Seoul protesters call for ban of dog meat trade and consumption
The South Korean government is currently considering removing dogs from its official definition of “livestock”
More than 200 Seoul protesters rallied outside Cheong Wa dae, the South Korean Presidential residence, to urge an immediate ban on the trade and consumption of dog meat in South Korea.
Activists, legislators and celebrities protested on August 16, traditionally the hottest day of the year according to the Lunar calendar. Many Koreans believe that eating dog meat on the hottest day can help them beat extreme summer temperatures, Yonhap reported.
Animal rights groups including Humane Society International from the UK and the local Korea Animal Rights Advocates (KARA) were among the protesters. They accused the government of negligence towards animal welfare and protested the glorification of “anachronistic” dog meat consumption by passing it off as tradition and culture.
A KARA representative said the government should ban dog meat consumption as there is a shift regarding the way society perceives it.
However, the Korean Dog Meat Association called for the legalization of dog meat trade for the reason that banning the dog meat trade would “wipe out livestock farmers”.

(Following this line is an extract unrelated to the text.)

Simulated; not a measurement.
{"series": "Ordered monolayers: R–PO(OH)₂ → RPO₃H* + ½ H₂; bare W(110); 2.83 molecules per nm²", "what_changes": "the tail", "about": "These values are gathered from the members' own records, and the series may have further members that aren't given here. A pair of members is compared in the methods that have both. The methods disagree on it if two put it in opposite orders, each by more than any stated margin, and it's otherwise too close to tell if one is within that margin. Signs are counted likewise. A percentage is null where the mean size is within the margin. Agreement between methods doesn't show that they're right.", "quantities": [{"quantity": "the energy of the equation, per molecule, in eV", "methods_and_checks": ["Plane-wave PAW DFT in VASP 6.6.1, at 0 K with no vibrations. rev-vdW-DF2 relaxed the structures, and r²SCAN+rVV10, optB88-vdW and BEEF-vdW are single points on those. These calculations missed our marks against measured monolayers, as their changes of work function are off by 65 to 83%, mostly too negative, and their energies are unchecked. A second, harder search of 55 random layers found a packing over 0.1 eV lower for 3 of them, by up to 0.3 eV (16%). It moved their changes of work function, which depend strongly on the packing, by about 0.14 eV (12%) on average, and by up to 1.6 eV."], "members": [{"member": "R = 1H,1H,2H,2H-perfluorohexyl", "rev-vdW-DF2": -2.85, "r²SCAN+rVV10": -3.11, "optB88-vdW": -3.17, "BEEF-vdW": -2.5}, {"member": "R = 1H,1H,2H,2H-perfluorodecyl", "rev-vdW-DF2": -3.02, "r²SCAN+rVV10": -3.33, "optB88-vdW": -3.57, "BEEF-vdW": -2.8}], "agreement": {"margin": 0.1, "all methods": {"on_each_member's_sign": {"agree": 2, "disagree": 0}, "on_each_pair's_order": {"agree": 1, "disagree": 0}}, "r²SCAN+rVV10 against rev-vdW-DF2": {"on_each_member's_sign": {"agree": 2, "disagree": 0}, "on_each_pair's_order": {"agree": 1, "disagree": 0}, "mean_difference": -0.285, "mean_absolute_difference_as_percent_of_the_mean_size": 9.7, "mean_absolute_difference_in_changes_between_members_as_percent_of_their_mean_size": 29.4}, "optB88-vdW against rev-vdW-DF2": {"on_each_member's_sign": {"agree": 2, "disagree": 0}, "on_each_pair's_order": {"agree": 1, "disagree": 0}, "mean_difference": -0.435, "mean_absolute_difference_as_percent_of_the_mean_size": 14.8, "mean_absolute_difference_in_changes_between_members_as_percent_of_their_mean_size": 135.3}, "BEEF-vdW against rev-vdW-DF2": {"on_each_member's_sign": {"agree": 2, "disagree": 0}, "on_each_pair's_order": {"agree": 1, "disagree": 0}, "mean_difference": 0.285, "mean_absolute_difference_as_percent_of_the_mean_size": 9.7, "mean_absolute_difference_in_changes_between_members_as_percent_of_their_mean_size": 76.5}}}, {"quantity": "the change of work function, in eV", "methods_and_checks": ["Plane-wave PAW DFT in VASP 6.6.1, at 0 K with no vibrations. rev-vdW-DF2 relaxed the structures, and r²SCAN+rVV10, optB88-vdW and BEEF-vdW are single points on those. These calculations missed our marks against measured monolayers, as their changes of work function are off by 65 to 83%, mostly too negative, and their energies are unchecked. A second, harder search of 55 random layers found a packing over 0.1 eV lower for 3 of them, by up to 0.3 eV (16%). It moved their changes of work function, which depend strongly on the packing, by about 0.14 eV (12%) on average, and by up to 1.6 eV."], "members": [{"member": "R = 1H,1H,2H,2H-perfluorohexyl", "rev-vdW-DF2": -1.73, "r²SCAN+rVV10": -1.89, "optB88-vdW": -1.7, "BEEF-vdW": -1.62}, {"member": "R = 1H,1H,2H,2H-perfluorodecyl", "rev-vdW-DF2": -1.79, "r²SCAN+rVV10": -1.96, "optB88-vdW": -1.77, "BEEF-vdW": -1.68}], "agreement": {"margin": 0.3, "all methods": {"on_each_member's_sign": {"agree": 2, "disagree": 0}, "on_each_pair's_order": {"agree": 0, "disagree": 0, "too_close_to_tell": 1}}, "r²SCAN+rVV10 against rev-vdW-DF2": {"on_each_member's_sign": {"agree": 2, "disagree": 0}, "on_each_pair's_order": {"agree": 0, "disagree": 0, "too_close_to_tell": 1}, "mean_difference": -0.165, "mean_absolute_difference_as_percent_of_the_mean_size": 9.4, "mean_absolute_difference_in_changes_between_members_as_percent_of_their_mean_size": null}, "optB88-vdW against rev-vdW-DF2": {"on_each_member's_sign": {"agree": 2, "disagree": 0}, "on_each_pair's_order": {"agree": 0, "disagree": 0, "too_close_to_tell": 1}, "mean_difference": 0.025, "mean_absolute_difference_as_percent_of_the_mean_size": 1.4, "mean_absolute_difference_in_changes_between_members_as_percent_of_their_mean_size": null}, "BEEF-vdW against rev-vdW-DF2": {"on_each_member's_sign": {"agree": 2, "disagree": 0}, "on_each_pair's_order": {"agree": 0, "disagree": 0, "too_close_to_tell": 1}, "mean_difference": 0.11, "mean_absolute_difference_as_percent_of_the_mean_size": 6.2, "mean_absolute_difference_in_changes_between_members_as_percent_of_their_mean_size": null}}}]}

Earlier this month, the Indonesian government announced plans to ban the trade in dog and cat meat in order to improve the country’s image to foreign tourists. The South Korean government also said it is considering removing dogs from its official definition of “livestock”. The two announcements may create some pressure on other Asian countries such as China and Vietnam, where the consumption of dog meat remains common.